Page extract:
========================================

Thursday, July 19, 2018

Preparation for a successful Data Lake in the cloud


A data lake is conceptual data architecture which is not based on any specific technology. So, the technical implementation can vary technology to technology, which means different types of storage can be utilized, which translates into varying features.
The pillars of a data lake also include scalable and durable storage of data, mechanisms to collect and organise that data, and tools to process and analyze the data and share the findings.
If we are talking about architectural point of views for a well-developed cloud-based data lake then it must be capable to serve many corporate audiences, including IT applications, infrastructure, and operations teams, data scientists and even line of business groups.
If you are planning to develop a successful data lake then you should have to consider the cloud service providers which allow organizations to avoid the cost and hassle of managing an on-premises data center by moving storage, compute, and networking to hosted solutions. Cloud services also offer many other advantages such as ease of provisioning, elasticity, scalability, and reduced administration.

========================================

What is expected:
Answer these questions from the data lake text above.
1. Why can the technical implementation of a data lake vary?
2. Which corporate audiences must a well-developed cloud-based data lake be able to serve?
3. What do organizations move to hosted solutions to avoid managing an on-premises data center?

Stored data:
========================================

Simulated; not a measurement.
{"material": "CdS₀.₃₁₂₅Se₀.₆₈₇₅/GaSb on GaSb(110)", "family": "junctions between semiconductors of different families", "design": {"substrate": "GaSb", "face": "110", "first": "CdS0.3125Se0.6875", "second": "GaSb"}, "junction": "CdS₀.₃₁₂₅Se₀.₆₈₇₅/GaSb on GaSb(110)", "substrate": "GaSb", "face": "110", "method": "VASP. Each layer is strained to the substrate's lattice and relaxed in r²SCAN+rVV10. Its band edges are HSE06's, plus the shift that spin–orbit coupling gives the valence edge in r²SCAN. A superlattice of the two, relaxed in r²SCAN, lines them up. An alloy's conduction edge is the centre of its lowest unfolded valley. Its valence edge comes from the centre of its cell's three top levels, split again by the standard three-band formula, with its parents' calculated splitting under this strain and the cell's own strength of spin–orbit coupling.", "check_against_measurements": {"summary": "Against 14 measured junctions between families, the barrier for holes missed by 0.38 eV on average and by up to 0.75. Ten have germanium or its tin alloy as one side, six of them from one laboratory, and all ten steps came out too large in size. Only two join a III–V to a II–VI, and both came out about 0.2 eV too small. The other two, with silicon and copper chloride, came out 0.6 eV too small, and silicon-rich layers were left out of these rules after that was seen. Ten were measured on (001), where the offset depends on the interface's make-up, and all were calculated on (110). Barriers for electrons missed by 0.34 on average, their changes were no better than predicting none, and the gaps weren't scored.", "properties": {"barrier for holes": {"bar": "missed, with values 0.38 eV off on average against a bar of 0.34, though its error in a change is 0.17 where predicting no change has 0.49", "least_change_taken_as_resolved": "0.65 eV"}}, "failed": {"barrier for electrons": "an error in a change of 0.34 eV, against a bar of 0.17 and 0.33 for predicting no change"}}, "limits": "The atoms are at rest and the interfaces abrupt. Each layer is taken as coherent and uniform, whether or not it could be grown so. This method's gaps are mostly too small, by up to about 0.3 eV in cubic III–V compounds, 0.5 in cubic II–VI ones and 0.9 in ZnO, so it can close a narrow gap that is really open. Real interfaces between families mix and dope each other, which is left out. Against the centre of the top levels in cells of 256 atoms, in r²SCAN without spin–orbit coupling, an alloy's valence edge was mostly within 0.04 eV, but up to 0.12 too low in alloys of very unlike anions, whose highest, partly localised level lay up to 0.18 above it. The small cell also mixes the valleys, so the conduction edge can lie 0.3 eV above the cell's lowest level, and is then uncertain by about 0.1.", "definition": "A barrier is the step in energy that a carrier meets in passing from the first layer into the second, as the mean of the superlattice's two interfaces. For electrons it is the second layer's conduction edge less the first's, and for holes the first layer's valence edge less the second's.", "barriers_eV": {"HSE06": {"electrons": 0.692, "holes": -1.418}, "HSE06 with spin–orbit coupling": {"electrons": 0.692, "holes": -1.571}}, "alignment_as_calculated": "of type III (a broken gap), with electrons in the first layer and holes in the second, whose edges overlap by 0.10 eV (within the method's error of touching)", "first_layer": {"material": "CdS0.3125Se0.6875", "cell": "one special quasirandom structure of 32 atoms", "unstrained_a_by_Vegards_law_A": 6.037, "mean_strain_in_plane_percent": 1.19, "strain_along_growth_axis_percent": -1.29, "mean_tensile_stress_in_plane_GPa": 1.0, "mean_bond_lengths_A": {"Cd–S": 2.564, "Cd–Se": 2.652}, "band_gap_eV": {"HSE06": 1.541, "HSE06 with spin–orbit coupling": 1.473}, "HSE06_valleys_above_conduction_edge_eV": {"Γ": [0.0], "L": [1.82, 1.82, 1.97, 1.97], "X": [2.46, 2.47, 2.45], "Δ": [2.57, 2.57, 2.55]}, "splitting_of_top_two_valence_bands_from_its_parents_under_this_strain_eV": 0.076, "small_cells_own_highest_level_above_the_valence_edge_eV": 0.01, "structure_before_relaxing": {"cell_A": [[8.639, 0.0, 0.0], [0.0, 12.218, 0.0], [0.0, 0.0, 8.477]], "symbols": ["Cd", "S", "Cd", "S", "Cd", "Se", "Cd", "Se", "Cd", "Se", "Cd", "Se", "Cd", "Se", "Cd", "Se", "Cd", "Se", "Cd", "S", "Cd", "Se", "Cd", "S", "Cd", "S", "Cd", "Se", "Cd", "Se", "Cd", "Se"], "positions_A": [[0.0, 0.0, 1.06], [0.0, 1.527, 3.179], [2.16, 3.054, 3.179], [2.16, 4.582, 1.06], [0.0, 0.0, 5.298], [0.0, 1.527, 7.417], [2.16, 3.054, 7.417], [2.16, 4.582, 5.298], [0.0, 6.109, 1.06], [0.0, 7.636, 3.179], [2.16, 9.164, 3.179], [2.16, 10.691, 1.06], [0.0, 6.109, 5.298], [0.0, 7.636, 7.417], [2.16, 9.164, 7.417], [2.16, 10.691, 5.298], [4.32, 0.0, 1.06], [4.32, 1.527, 3.179], [6.48, 3.054, 3.179], [6.48, 4.582, 1.06], [4.32, 0.0, 5.298], [4.32, 1.527, 7.417], [6.48, 3.054, 7.417], [6.48, 4.582, 5.298], [4.32, 6.109, 1.06], [4.32, 7.636, 3.179], [6.48, 9.164, 3.179], [6.48, 10.691, 1.06], [4.32, 6.109, 5.298], [4.32, 7.636, 7.417], [6.48, 9.164, 7.417], [6.48, 10.691, 5.298]]}, "structure_after_relaxing": {"cell_A": [[8.639, 0.0, 0.0], [0.0, 12.218, 0.0], [0.0, 0.0, 8.428]], "symbols": ["Cd", "S", "Cd", "S", "Cd", "Se", "Cd", "Se", "Cd", "Se", "Cd", "Se", "Cd", "Se", "Cd", "Se", "Cd", "Se", "Cd", "S", "Cd", "Se", "Cd", "S", "Cd", "S", "Cd", "Se", "Cd", "Se", "Cd", "Se"], "positions_A": [[-0.005, 0.047, 1.116], [-0.015, 1.598, 3.152], [2.098, 3.041, 3.105], [2.165, 4.603, 1.079], [0.0, 0.061, 5.202], [-0.014, 1.594, 7.381], [2.162, 3.113, 7.434], [2.166, 4.602, 5.246], [-0.001, 5.98, 1.06], [-0.007, 7.609, 3.146], [2.227, 9.057, 3.161], [2.152, 10.703, 1.077], [-0.062, 6.036, 5.263], [-0.007, 7.596, 7.391], [2.158, 9.129, 7.372], [2.152, 10.706, 5.243], [4.323, 0.002, 1.055], [4.331, 1.608, 3.153], [6.538, 3.095, 3.156], [6.475, 4.598, 1.077], [4.318, 0.015, 5.264], [4.334, 1.602, 7.381], [6.477, 3.168, 7.378], [6.474, 4.588, 5.244], [4.322, 6.019, 1.114], [4.329, 7.587, 3.145], [6.415, 9.071, 3.154], [6.487, 10.707, 1.077], [4.382, 6.075, 5.206], [4.328, 7.589, 7.388], [6.482, 9.143, 7.378], [6.487, 10.708, 5.243]]}}, "second_layer": {"material": "GaSb", "cell": "four atoms", "unstrained_a_by_Vegards_law_A": 6.109, "mean_strain_in_plane_percent": 0.0, "strain_along_growth_axis_percent": 0.0, "mean_tensile_stress_in_plane_GPa": -0.1, "mean_bond_lengths_A": {"Ga–Sb": 2.645}, "band_gap_eV": {"HSE06": 0.815, "HSE06 with spin–orbit coupling": 0.593}, "HSE06_valleys_above_conduction_edge_eV": {"Γ": [-0.0], "L": [0.19, 0.19, 0.19, 0.19], "Δ": [0.55, 0.55, 0.55], "X": [0.6, 0.6, 0.6]}, "r2SCAN_splitting_of_top_two_valence_bands_eV": 0.0, "structure_before_relaxing": {"cell_A": [[4.32, 0.0, 0.0], [0.0, 6.109, 0.0], [0.0, 0.0, 4.32]], "symbols": ["Ga", "Sb", "Ga", "Sb"], "positions_A": [[0.0, 0.0, 1.08], [0.0, 1.527, 3.24], [2.16, 3.054, 3.24], [2.16, 4.582, 1.08]]}, "structure_after_relaxing": {"cell_A": [[4.32, 0.0, 0.0], [0.0, 6.109, 0.0], [0.0, 0.0, 4.32]], "symbols": ["Ga", "Sb", "Ga", "Sb"], "positions_A": [[0.0, 0.0, 1.08], [0.0, 1.527, 3.24], [2.16, 3.054, 3.24], [2.16, 4.582, 1.08]]}}, "superlattice_before_relaxing": {"cell_A": [[8.639, 0.0, 0.0], [0.0, 12.218, 0.0], [0.0, 0.0, 34.134]], "symbols": ["Cd", "S", "Cd", "S", "Cd", "Se", "Cd", "Se", "Cd", "Se", "Cd", "Se", "Cd", "Se", "Cd", "Se", "Cd", "Se", "Cd", "S", "Cd", "Se", "Cd", "S", "Cd", "S", "Cd", "Se", "Cd", "Se", "Cd", "Se", "Cd", "S", "Cd", "S", "Cd", "Se", "Cd", "Se", "Cd", "Se", "Cd", "Se", "Cd", "Se", "Cd", "Se", "Cd", "Se", "Cd", "S", "Cd", "Se", "Cd", "S", "Cd", "S", "Cd", "Se", "Cd", "Se", "Cd", "Se", "Ga", "Sb", "Ga", "Sb", "Ga", "Sb", "Ga", "Sb", "Ga", "Sb", "Ga", "Sb", "Ga", "Sb", "Ga", "Sb", "Ga", "Sb", "Ga", "Sb", "Ga", "Sb", "Ga", "Sb", "Ga", "Sb", "Ga", "Sb", "Ga", "Sb", "Ga", "Sb", "Ga", "Sb", "Ga", "Sb", "Ga", "Sb", "Ga", "Sb", "Ga", "Sb", "Ga", "Sb", "Ga", "Sb", "Ga", "Sb", "Ga", "Sb", "Ga", "Sb", "Ga", "Sb", "Ga", "Sb", "Ga", "Sb", "Ga", "Sb", "Ga", "Sb", "Ga", "Sb"], "positions_A": [[8.634, 0.047, 1.116], [8.625, 1.598, 3.152], [2.098, 3.041, 3.105], [2.165, 4.603, 1.079], [0.0, 0.061, 5.202], [8.625, 1.594, 7.381], [2.162, 3.113, 7.434], [2.166, 4.602, 5.246], [8.639, 5.98, 1.06], [8.633, 7.609, 3.146], [2.227, 9.057, 3.161], [2.152, 10.703, 1.077], [8.577, 6.036, 5.263], [8.632, 7.596, 7.391], [2.158, 9.129, 7.372], [2.152, 10.706, 5.243], [4.323, 0.002, 1.055], [4.331, 1.608, 3.153], [6.538, 3.095, 3.156], [6.475, 4.598, 1.077], [4.318, 0.015, 5.264], [4.334, 1.602, 7.381], [6.477, 3.168, 7.378], [6.474, 4.588, 5.244], [4.322, 6.019, 1.114], [4.329, 7.587, 3.145], [6.415, 9.071, 3.154], [6.487, 10.707, 1.077], [4.382, 6.075, 5.206], [4.328, 7.589, 7.388], [6.482, 9.143, 7.378], [6.487, 10.708, 5.243], [8.634, 0.047, 9.544], [8.625, 1.598, 11.579], [2.098, 3.041, 11.533], [2.165, 4.603, 9.507], [0.0, 0.061, 13.63], [8.625, 1.594, 15.809], [2.162, 3.113, 15.862], [2.166, 4.602, 13.674], [8.639, 5.98, 9.488], [8.633, 7.609, 11.573], [2.227, 9.057, 11.589], [2.152, 10.703, 9.505], [8.577, 6.036, 13.691], [8.632, 7.596, 15.818], [2.158, 9.129, 15.8], [2.152, 10.706, 13.671], [4.323, 0.002, 9.483], [4.331, 1.608, 11.58], [6.538, 3.095, 11.583], [6.475, 4.598, 9.504], [4.318, 0.015, 13.692], [4.334, 1.602, 15.809], [6.477, 3.168, 15.806], [6.474, 4.588, 13.672], [4.322, 6.019, 9.542], [4.329, 7.587, 11.573], [6.415, 9.071, 11.582], [6.487, 10.707, 9.504], [4.382, 6.075, 13.634], [4.328, 7.589, 15.816], [6.482, 9.143, 15.806], [6.487, 10.708, 13.671], [0.0, -0.0, 17.935], [0.0, 1.527, 20.095], [2.16, 3.054, 20.095], [2.16, 4.582, 17.935], [0.0, -0.0, 22.255], [0.0, 1.527, 24.415], [2.16, 3.054, 24.415], [2.16, 4.582, 22.255], [0.0, -0.0, 26.575], [0.0, 1.527, 28.735], [2.16, 3.054, 28.735], [2.16, 4.582, 26.575], [0.0, -0.0, 30.895], [0.0, 1.527, 33.054], [2.16, 3.054, 33.054], [2.16, 4.582, 30.895], [0.0, 6.109, 17.935], [0.0, 7.636, 20.095], [2.16, 9.164, 20.095], [2.16, 10.691, 17.935], [0.0, 6.109, 22.255], [0.0, 7.636, 24.415], [2.16, 9.164, 24.415], [2.16, 10.691, 22.255], [0.0, 6.109, 26.575], [0.0, 7.636, 28.735], [2.16, 9.164, 28.735], [2.16, 10.691, 26.575], [0.0, 6.109, 30.895], [0.0, 7.636, 33.054], [2.16, 9.164, 33.054], [2.16, 10.691, 30.895], [4.32, -0.0, 17.935], [4.32, 1.527, 20.095], [6.48, 3.054, 20.095], [6.48, 4.582, 17.935], [4.32, -0.0, 22.255], [4.32, 1.527, 24.415], [6.48, 3.054, 24.415], [6.48, 4.582, 22.255], [4.32, -0.0, 26.575], [4.32, 1.527, 28.735], [6.48, 3.054, 28.735], [6.48, 4.582, 26.575], [4.32, -0.0, 30.895], [4.32, 1.527, 33.054], [6.48, 3.054, 33.054], [6.48, 4.582, 30.895], [4.32, 6.109, 17.935], [4.32, 7.636, 20.095], [6.48, 9.164, 20.095], [6.48, 10.691, 17.935], [4.32, 6.109, 22.255], [4.32, 7.636, 24.415], [6.48, 9.164, 24.415], [6.48, 10.691, 22.255], [4.32, 6.109, 26.575], [4.32, 7.636, 28.735], [6.48, 9.164, 28.735], [6.48, 10.691, 26.575], [4.32, 6.109, 30.895], [4.32, 7.636, 33.054], [6.48, 9.164, 33.054], [6.48, 10.691, 30.895]]}, "superlattice_after_relaxing": {"cell_A": [[8.639, 0.0, 0.0], [0.0, 12.218, 0.0], [0.0, 0.0, 34.134]], "symbols": ["Cd", "S", "Cd", "S", "Cd", "Se", "Cd", "Se", "Cd", "Se", "Cd", "Se", "Cd", "Se", "Cd", "Se", "Cd", "Se", "Cd", "S", "Cd", "Se", "Cd", "S", "Cd", "S", "Cd", "Se", "Cd", "Se", "Cd", "Se", "Cd", "S", "Cd", "S", "Cd", "Se", "Cd", "Se", "Cd", "Se", "Cd", "Se", "Cd", "Se", "Cd", "Se", "Cd", "Se", "Cd", "S", "Cd", "Se", "Cd", "S", "Cd", "S", "Cd", "Se", "Cd", "Se", "Cd", "Se", "Ga", "Sb", "Ga", "Sb", "Ga", "Sb", "Ga", "Sb", "Ga", "Sb", "Ga", "Sb", "Ga", "Sb", "Ga", "Sb", "Ga", "Sb", "Ga", "Sb", "Ga", "Sb", "Ga", "Sb", "Ga", "Sb", "Ga", "Sb", "Ga", "Sb", "Ga", "Sb", "Ga", "Sb", "Ga", "Sb", "Ga", "Sb", "Ga", "Sb", "Ga", "Sb", "Ga", "Sb", "Ga", "Sb", "Ga", "Sb", "Ga", "Sb", "Ga", "Sb", "Ga", "Sb", "Ga", "Sb", "Ga", "Sb", "Ga", "Sb", "Ga", "Sb", "Ga", "Sb"], "positions_A": [[8.637, -0.066, 1.067], [8.624, 1.397, 3.181], [2.101, 2.826, 3.04], [2.163, 4.422, 0.992], [0.0, -0.157, 5.216], [8.626, 1.377, 7.385], [2.162, 2.9, 7.381], [2.165, 4.385, 5.19], [8.638, 5.883, 0.934], [8.629, 7.372, 3.143], [2.223, 8.812, 3.121], [2.153, 10.527, 1.055], [8.578, 5.821, 5.272], [8.632, 7.386, 7.392], [2.157, 8.921, 7.327], [2.152, 10.487, 5.189], [4.319, -0.111, 0.983], [4.332, 1.398, 3.169], [6.536, 2.882, 3.115], [6.476, 4.42, 1.016], [4.318, -0.201, 5.277], [4.333, 1.383, 7.391], [6.477, 2.948, 7.341], [6.475, 4.372, 5.209], [4.322, 5.923, 1.014], [4.331, 7.362, 3.158], [6.417, 8.837, 3.104], [6.485, 10.533, 1.035], [4.383, 5.855, 5.217], [4.327, 7.38, 7.385], [6.482, 8.935, 7.332], [6.486, 10.49, 5.187], [8.636, -0.173, 9.547], [8.625, 1.384, 11.578], [2.098, 2.83, 11.481], [2.164, 4.388, 9.46], [-0.001, -0.181, 13.612], [8.625, 1.385, 15.801], [2.158, 2.958, 15.868], [2.164, 4.383, 13.627], [8.64, 5.774, 9.498], [8.633, 7.377, 11.603], [2.227, 8.825, 11.541], [2.153, 10.484, 9.47], [8.579, 5.817, 13.744], [8.632, 7.476, 15.843], [2.161, 9.064, 15.856], [2.153, 10.485, 13.609], [4.322, -0.209, 9.504], [4.33, 1.394, 11.606], [6.537, 2.88, 11.528], [6.476, 4.387, 9.462], [4.319, -0.222, 13.71], [4.334, 1.394, 15.843], [6.481, 3.019, 15.792], [6.476, 4.377, 13.612], [4.321, 5.804, 9.535], [4.329, 7.358, 11.578], [6.416, 8.839, 11.534], [6.485, 10.489, 9.469], [4.38, 5.85, 13.654], [4.329, 7.469, 15.804], [6.479, 9.08, 15.87], [6.486, 10.485, 13.613], [-0.002, 0.144, 17.957], [0.003, 1.747, 20.076], [2.162, 3.278, 20.148], [2.16, 4.747, 17.972], [0.0, 0.212, 22.243], [0.0, 1.741, 24.411], [2.161, 3.268, 24.461], [2.16, 4.795, 22.303], [-0.0, 0.211, 26.57], [-0.0, 1.732, 28.735], [2.16, 3.257, 28.79], [2.16, 4.79, 26.624], [-0.001, 0.23, 30.908], [0.002, 1.715, 33.084], [2.161, 3.227, 33.092], [2.159, 4.799, 30.947], [-0.002, 6.244, 17.99], [0.002, 7.861, 20.088], [2.16, 9.393, 20.139], [2.161, 10.859, 17.958], [0.001, 6.32, 22.244], [-0.0, 7.844, 24.41], [2.16, 9.37, 24.457], [2.16, 10.902, 22.302], [0.0, 6.317, 26.566], [-0.0, 7.855, 28.714], [2.16, 9.382, 28.784], [2.16, 10.902, 26.613], [-0.001, 6.326, 30.854], [0.001, 7.77, 33.039], [2.157, 9.281, 33.049], [2.161, 10.912, 30.954], [4.322, 0.143, 17.98], [4.318, 1.747, 20.09], [6.479, 3.271, 20.135], [6.48, 4.743, 17.956], [4.32, 0.21, 22.249], [4.32, 1.741, 24.411], [6.48, 3.27, 24.457], [6.48, 4.794, 22.292], [4.32, 0.209, 26.564], [4.32, 1.733, 28.722], [6.479, 3.259, 28.795], [6.48, 4.79, 26.624], [4.32, 0.23, 30.887], [4.318, 1.717, 33.053], [6.478, 3.223, 33.111], [6.48, 4.797, 30.958], [4.322, 6.246, 17.968], [4.319, 7.86, 20.076], [6.481, 9.387, 20.148], [6.479, 10.86, 17.976], [4.32, 6.322, 22.239], [4.321, 7.844, 24.411], [6.48, 9.371, 24.459], [6.48, 10.903, 22.305], [4.32, 6.319, 26.573], [4.32, 7.853, 28.729], [6.48, 9.382, 28.782], [6.48, 10.902, 26.613], [4.32, 6.325, 30.879], [4.318, 7.77, 33.071], [6.481, 9.275, 33.04], [6.479, 10.911, 30.95]]}, "run_times": ["r²SCAN+rVV10 relaxation of a strained layer in VASP, 2 runs (4 to 32 atoms): 118 to 1,641 s each on 16 vCPUs (AMD EPYC).", "r²SCAN and HSE06 levels of a strained layer in VASP, 2 runs (4 to 32 atoms): 167 to 1,900 s each on 16 vCPUs (AMD EPYC, Intel Xeon).", "r²SCAN levels of a strained layer, without and with spin–orbit coupling, in VASP, 2 runs (4 to 32 atoms): 142 to 875 s each on 16 vCPUs (AMD EPYC).", "r²SCAN relaxation of the superlattice in VASP, 2 runs (128 atoms): 4,587 to 5,172 s each on 60 vCPUs (AMD EPYC)."]}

========================================

Answer:
1. A data lake is a conceptual data architecture that is not based on any specific technology.
2. IT applications, infrastructure, and operations teams, data scientists, and line of business groups.
3. Storage, compute, and networking.